Though it is true that each eye, even when educated, retains its own special appreciation of the colours that gratify its seeing nerve, yet there are certain standards which give almost universal pleasure.[287]
The blind and the colour-blind must remain exceptions for all time; and there are many gradations in colour-blindness, till we come to the normal class of seeing eyes; and passing them by, reach to those few men, gifted beyond all others with that fund of sensitive eye-nerve and mental power, which enables them to create new thoughts in colour.[288] Titian and his school arose from the inherited science and tradition, and carefully prepared pigments of his immediate predecessors, acting on an exceptional eye and mind, imbued with the splendours of the early mornings and the sunsets in the glowing atmosphere of Venice.

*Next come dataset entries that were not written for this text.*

Neural-network predictions for possibly hypothetical materials (not simulated directly):

Task: estimate the ML-r2SCAN meta-GGA result for Al2Ga4Fe9C6 [F-43m].
Answer: B0 161 GPa

Task: estimate the ML-DD-RSH-CAM result for substitutional F on the S site (FS) in BiRhS [P2_13] (remark: further charges may be stable).
Answer: trap level Et − Ev (1+/0) 0.82 eV

Task: estimate the ML-r²SCAN+rVV10 result for a film of Rh(001) on TaN-terminated tungsten carbide-type TaN(10−11) (remark: this method failed a lab check).
Answer: interface separation energy 4.55 J m⁻²

Q: What does ML-r²SCAN+rVV10 give for Fm-3m Pd(110) on top of Fm-3m CaSe(100) (remark: this method failed a lab check)?
A: The work of separation per unit area is 1.69 J m⁻².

Colour has long been supposed to convey certain impressions to the mind. The absence of all colour, which we call “black,” symbolizes in dress, grief, pride, or dignity; according as it drapes the mourner, the Spanish grandee, or the priest.[289] Yellow being the colour of the sun and of corn and gold, represents riches, generosity, and light. Red stands between the dark and the lively colours, and represents warmth and animation, dignity, splendour, life, love, and joy.
The expression of blue is that of purity. It recalls the distant sky, the calm ocean, and has an immortal and celestial character. It ascends to the highest and descends to the lowest tones of chiaro-oscuro. Nothing so nearly approaches pure white as the palest blue; nothing is so nearly black as the darkest.
Green has been assigned by nature the place of the universal background. It is the complementary colour of red, softening and assimilating it by reflected shadows, and setting off the glory of every flower and fruit. The expression of green is gaiety and modesty, light and tenderness, shadow and repose, to both the eye and the mind.[290]
It must be allowed that it is by the earliest associations of the individual, or by those derived from the family, the tribe or the nation, that colours are connected with such attributes welded by art and time into traditional meanings, which they absolutely possess,[291] and from which fashion cannot disconnect them; such, for instance, is the royalty of purple.
The word purple is so indiscriminately used as a poetic epithet, rather than as a distinctive appellation, that much confusion has been caused by it. Historically, among the Persians, Greeks, and Romans it appears to have been simply the royal colour, varying from the purest blue, through every shade of violet, down to the deepest crimson. Sometimes, poetically, “purple” seems to have described only a surface. The breezy or stormy sea was purple; the sky was purple; the hyacinthine locks of Narcissus, the rosy lips of Venus were purple. As a textile, velvet was purple, even when it was white.[292]
The epithets “purple” and “wine-coloured” are often bestowed on the Mediterranean Sea, and are justified by its occasional hue:—
“As from the clouds, deep-bosom’d, swell’d with showers,
A sudden storm the purple ocean sweeps,
Drives the wild waves, and tosses all the deeps.”
Pope’s Homer, “Iliad,” b. xi. v. 383.